Changes for searching in 4.2a Beta 2

4.2a introduces a new index file format that is designed to speed up certain “AND” and phrase searches.
IMPORTANT NOTE: Beta 1 can create the new index, but there is no speed improvement when searching it. This is likely to be due to a bug in Beta 1 that we will fix in Beta 2.
Until further notice, the information below does NOT apply to 4.2a Beta 1.
All new indexes will be built in this format by default, but installing Beta 1 will not automatically reindex your entire library. To test the new index format, run “rebuild indexes” (and wait a few hours/overnight depending on the size of your library).
What’s changed?
- Searches that require both a frequently-occurring word and an infrequently-occurring word will execute more quickly (e.g., http://community.logos.com/forums/p/17900/197369.aspx#197369)
- Searches in a single book are faster (e.g., search result hits should appear very quickly when opening a result from the Search panel; this will also improve visual filters).
What hasn’t changed?
- Searches for a single word (e.g., “the” or “God”) across the entire library
- Searches for “*”
- Searches that use OR or the comma operator
What’s still coming (possibly in the 4.2a beta cycle, possibly later)?
- There’s an inefficiency in phrase searches that makes them run slower than we would like.
- We may be able to make improvements to both indexing and index merging times.
- Expanding/collapsing the “By Book” search results hasn’t been updated to use the new search engine yet.
Comments
-
Thank you for that good news, Bradley. I'm still holding out hope that you guys will optimize "*" searching so we can use it to find all our highlighting.
And sort of unrelated but still having to do with Search: it would be awesome if we could expand and collapse books in the "By Book" view without it having to run the entire search over again.
0 -
Rosie Perera said:
it would be awesome if we could expand and collapse books in the "By Book" view without it having to run the entire search over again.
This is under consideration (we count it as part of the "By Book" note under "What's still coming?").
0 -
Bradley Grainger said:
“By Book” search results hasn’t been updated to
use the new search engine yet.So we have to use Ranked to get the improvements?
Dave
===Windows 11 & Android 13
0 -
Dave Hooton said:Bradley Grainger said:
“By Book” search results hasn’t been updated to
use the new search engine yet.So we have to use Ranked to get the improvements?
Sorry, that was confusing. "By Book" will use the new search engine, but collapse/expand is not improved. I'll edit my original post.
0 -
Bradley Grainger said:
Searches in a single book are faster (e.g., search result hits should appear very quickly when opening a result from the Search panel; this will also improve visual filters).
Another ambiguity:-
- the search of a single book vs. multiple books, is faster? AND/OR
- displaying the hit highlights in any resource is faster.
Dave
===Windows 11 & Android 13
0 -
Dave Hooton said:
- the search of a single book vs. multiple books, is faster? AND/OR
- displaying the hit highlights in any resource is faster.
Those are both true.
0 -
Bradley Grainger said:
Searches that require both a frequently-occurring word and an infrequently-occurring word will execute more quickly (e.g., http://community.logos.com/forums/p/17900/197369.aspx#197369)

Instructions to follow:
Please list the three kinds of searches that the forum thread on search changes in 4.2a Beta 2 gives under "What hasn't changed?".

Data for review:

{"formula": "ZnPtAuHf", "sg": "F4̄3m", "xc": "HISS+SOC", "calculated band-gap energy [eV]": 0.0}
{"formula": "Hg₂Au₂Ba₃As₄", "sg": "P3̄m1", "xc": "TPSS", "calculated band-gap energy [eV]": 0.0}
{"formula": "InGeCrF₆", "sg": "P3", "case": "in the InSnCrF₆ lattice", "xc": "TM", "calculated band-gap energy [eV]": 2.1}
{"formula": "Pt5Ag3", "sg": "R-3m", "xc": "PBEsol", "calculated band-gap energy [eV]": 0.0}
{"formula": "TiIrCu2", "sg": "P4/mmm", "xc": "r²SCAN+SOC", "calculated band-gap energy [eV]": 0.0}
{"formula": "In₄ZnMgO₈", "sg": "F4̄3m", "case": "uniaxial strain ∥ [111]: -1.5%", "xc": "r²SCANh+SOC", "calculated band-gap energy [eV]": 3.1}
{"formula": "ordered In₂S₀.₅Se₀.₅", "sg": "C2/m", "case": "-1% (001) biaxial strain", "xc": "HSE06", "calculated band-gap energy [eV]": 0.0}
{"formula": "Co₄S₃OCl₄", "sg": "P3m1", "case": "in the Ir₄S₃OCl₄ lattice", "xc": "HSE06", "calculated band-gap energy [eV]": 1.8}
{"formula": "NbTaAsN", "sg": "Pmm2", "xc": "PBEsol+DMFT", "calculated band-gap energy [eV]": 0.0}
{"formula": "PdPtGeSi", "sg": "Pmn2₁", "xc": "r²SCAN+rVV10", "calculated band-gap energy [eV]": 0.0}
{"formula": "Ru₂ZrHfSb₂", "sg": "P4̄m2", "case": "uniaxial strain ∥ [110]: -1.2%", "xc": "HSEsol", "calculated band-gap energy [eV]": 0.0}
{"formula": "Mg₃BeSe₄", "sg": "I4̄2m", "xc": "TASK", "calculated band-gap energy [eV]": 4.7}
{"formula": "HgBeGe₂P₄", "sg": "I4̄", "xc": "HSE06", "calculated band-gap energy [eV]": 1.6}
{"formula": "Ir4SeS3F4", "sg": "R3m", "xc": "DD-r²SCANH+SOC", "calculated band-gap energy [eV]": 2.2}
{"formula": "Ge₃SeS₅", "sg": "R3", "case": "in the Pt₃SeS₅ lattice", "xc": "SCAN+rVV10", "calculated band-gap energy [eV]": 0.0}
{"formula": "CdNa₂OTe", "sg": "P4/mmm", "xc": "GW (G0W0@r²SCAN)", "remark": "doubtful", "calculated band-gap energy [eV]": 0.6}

Reply:
- Searches for a single word (e.g., "the" or "God") across the entire library
- Searches for "*"
- Searches that use OR or the comma operator